→ **TEXT EXCERPT**
● ● ● ● ●

Unemployment lingo (UNCLASSIFIED)

Mark Mandel thnidu at GMAIL.COM
Mon Mar 9 16:56:13 UTC 2009


FWIW, I think of "can" (meaning "fire [smn]") as derived purely from
"trash can"/"garbage can", as in "Can it!" = "Shut up!", and when I
first heard "shitcan" v. I took it as an angry intensive form. Does
Cassell's give a reason for their etymology?

Mark Mandel



On Mon, Mar 9, 2009 at 12:30 PM, Benjamin Zimmer
<bgzimmer at babel.ling.upenn.edu> wrote:
> On Mon, Mar 9, 2009 at 12:14 PM, Wilson Gray <hwgray at gmail.com> wrote:
>>
>> FWIW, when I waas in the Arny fifty years ago, any trashcan that
>> wasn't used for the disposal of left-over food - a "garbage can" - was
>> called a "shitcan." Throwing something away was referred to as
>> "shitcanning" it.
>>
>> I've always felt that "can" in the sense of "fire" - I got *canned* -
>> was a clip of "shitcan," unless it was based on the old, sadistic,
>> children's game of tying a can to a dog's tail, still not unheard of
>> as recently as the war years, i.e., during WWII, for you younger folk.
>
> Cassell's supposes this sense of "can" (v.) is derived from "toss out on one's
> can," and "shitcan" (v.) is an intensified form thereof.

● ● ● ● ●

Decide whether each statement agrees with the message on unemployment lingo. Answer yes or no for each and quote the words of the message that settle it.
1. Mark Mandel first understood the verb "shitcan" as an angry intensive form.
2. Wilson Gray says the game of tying a can to a dog's tail had died out before World War II.
3. As cited, Cassell's treats the verb "shitcan" as an intensified form.

→ **DATA BLOCK**

● ● ● ● ●

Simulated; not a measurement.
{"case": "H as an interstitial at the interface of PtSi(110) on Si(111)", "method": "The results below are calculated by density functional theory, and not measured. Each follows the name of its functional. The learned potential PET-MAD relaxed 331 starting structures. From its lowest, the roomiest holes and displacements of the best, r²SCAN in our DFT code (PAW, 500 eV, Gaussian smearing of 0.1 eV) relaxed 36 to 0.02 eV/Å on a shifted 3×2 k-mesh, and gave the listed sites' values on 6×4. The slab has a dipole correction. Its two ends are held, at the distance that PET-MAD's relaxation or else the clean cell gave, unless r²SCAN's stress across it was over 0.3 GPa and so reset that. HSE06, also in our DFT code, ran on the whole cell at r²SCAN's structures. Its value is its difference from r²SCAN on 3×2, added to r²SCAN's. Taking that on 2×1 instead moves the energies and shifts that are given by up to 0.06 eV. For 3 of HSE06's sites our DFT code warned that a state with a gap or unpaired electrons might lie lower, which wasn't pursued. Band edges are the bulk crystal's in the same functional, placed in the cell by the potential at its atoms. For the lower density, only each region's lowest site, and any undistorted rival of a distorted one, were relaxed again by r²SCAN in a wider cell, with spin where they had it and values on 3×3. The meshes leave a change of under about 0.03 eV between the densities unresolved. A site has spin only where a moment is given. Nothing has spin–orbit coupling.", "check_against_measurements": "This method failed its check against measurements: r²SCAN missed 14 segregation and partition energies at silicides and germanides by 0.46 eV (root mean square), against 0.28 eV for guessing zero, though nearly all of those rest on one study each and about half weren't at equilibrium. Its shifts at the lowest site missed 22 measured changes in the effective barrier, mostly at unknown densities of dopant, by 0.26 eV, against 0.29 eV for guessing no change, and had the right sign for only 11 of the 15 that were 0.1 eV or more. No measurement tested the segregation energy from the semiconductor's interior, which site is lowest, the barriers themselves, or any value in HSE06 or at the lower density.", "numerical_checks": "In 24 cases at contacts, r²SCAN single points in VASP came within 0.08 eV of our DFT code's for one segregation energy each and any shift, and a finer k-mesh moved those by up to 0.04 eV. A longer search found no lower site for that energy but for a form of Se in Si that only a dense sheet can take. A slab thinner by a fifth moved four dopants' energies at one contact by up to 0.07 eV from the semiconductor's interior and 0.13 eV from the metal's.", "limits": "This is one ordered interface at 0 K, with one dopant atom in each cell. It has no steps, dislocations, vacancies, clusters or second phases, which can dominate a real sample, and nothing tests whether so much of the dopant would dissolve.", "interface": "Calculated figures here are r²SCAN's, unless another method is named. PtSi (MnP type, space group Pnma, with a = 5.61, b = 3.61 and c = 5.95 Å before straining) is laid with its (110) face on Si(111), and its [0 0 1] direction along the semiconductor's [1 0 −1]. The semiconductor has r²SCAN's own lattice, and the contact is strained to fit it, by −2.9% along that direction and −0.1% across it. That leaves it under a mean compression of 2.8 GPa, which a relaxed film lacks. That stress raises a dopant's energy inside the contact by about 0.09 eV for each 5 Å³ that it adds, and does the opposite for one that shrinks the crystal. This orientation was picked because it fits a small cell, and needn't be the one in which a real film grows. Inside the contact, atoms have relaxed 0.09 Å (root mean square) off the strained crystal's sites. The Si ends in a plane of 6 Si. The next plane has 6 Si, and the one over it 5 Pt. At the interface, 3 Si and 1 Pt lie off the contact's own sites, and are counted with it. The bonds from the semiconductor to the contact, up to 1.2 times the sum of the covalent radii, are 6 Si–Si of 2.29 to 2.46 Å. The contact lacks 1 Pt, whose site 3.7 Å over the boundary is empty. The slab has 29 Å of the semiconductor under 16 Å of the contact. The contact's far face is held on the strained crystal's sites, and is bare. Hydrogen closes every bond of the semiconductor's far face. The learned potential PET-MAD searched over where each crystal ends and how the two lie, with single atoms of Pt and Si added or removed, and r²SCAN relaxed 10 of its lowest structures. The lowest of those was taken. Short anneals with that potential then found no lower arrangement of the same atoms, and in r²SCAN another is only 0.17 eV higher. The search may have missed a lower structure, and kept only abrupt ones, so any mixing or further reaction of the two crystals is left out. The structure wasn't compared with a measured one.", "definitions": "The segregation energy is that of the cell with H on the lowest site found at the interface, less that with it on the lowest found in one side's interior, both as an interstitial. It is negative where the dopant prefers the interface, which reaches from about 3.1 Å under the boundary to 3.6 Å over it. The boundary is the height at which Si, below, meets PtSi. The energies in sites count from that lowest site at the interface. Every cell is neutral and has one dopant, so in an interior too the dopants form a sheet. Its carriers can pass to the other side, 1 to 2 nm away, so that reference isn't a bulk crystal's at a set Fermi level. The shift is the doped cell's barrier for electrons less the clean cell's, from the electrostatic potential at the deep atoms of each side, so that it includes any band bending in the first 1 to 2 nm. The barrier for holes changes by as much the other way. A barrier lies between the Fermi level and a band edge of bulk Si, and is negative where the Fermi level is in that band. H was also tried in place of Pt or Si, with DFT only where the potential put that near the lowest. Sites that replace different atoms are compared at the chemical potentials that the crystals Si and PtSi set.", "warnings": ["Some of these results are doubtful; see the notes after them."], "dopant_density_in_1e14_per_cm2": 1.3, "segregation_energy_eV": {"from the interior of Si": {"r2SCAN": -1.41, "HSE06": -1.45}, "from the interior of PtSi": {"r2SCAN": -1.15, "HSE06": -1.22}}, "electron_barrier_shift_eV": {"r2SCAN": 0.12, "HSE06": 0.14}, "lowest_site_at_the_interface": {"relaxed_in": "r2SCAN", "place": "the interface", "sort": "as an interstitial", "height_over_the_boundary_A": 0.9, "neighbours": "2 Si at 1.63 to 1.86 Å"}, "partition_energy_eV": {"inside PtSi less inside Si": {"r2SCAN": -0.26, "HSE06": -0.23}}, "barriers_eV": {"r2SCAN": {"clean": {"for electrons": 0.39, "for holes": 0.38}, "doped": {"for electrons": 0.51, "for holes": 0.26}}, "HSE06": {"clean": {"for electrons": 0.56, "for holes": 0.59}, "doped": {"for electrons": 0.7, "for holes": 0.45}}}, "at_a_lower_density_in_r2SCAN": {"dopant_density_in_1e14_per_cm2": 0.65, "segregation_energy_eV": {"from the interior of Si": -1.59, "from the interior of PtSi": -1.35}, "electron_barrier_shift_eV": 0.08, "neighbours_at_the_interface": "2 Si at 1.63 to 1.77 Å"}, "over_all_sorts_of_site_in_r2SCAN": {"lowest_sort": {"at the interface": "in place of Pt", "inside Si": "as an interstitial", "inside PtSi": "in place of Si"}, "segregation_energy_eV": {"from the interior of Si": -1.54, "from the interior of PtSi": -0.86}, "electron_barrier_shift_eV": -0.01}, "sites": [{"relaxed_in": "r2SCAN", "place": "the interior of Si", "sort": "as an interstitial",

● ● ● ● ●

→ **RESPONSE TO THIS EXERCISE**
1. Yes: "I took it as an angry intensive form."
2. No: "as recently as the war years, i.e., during WWII"
3. Yes: "is an intensified form thereof"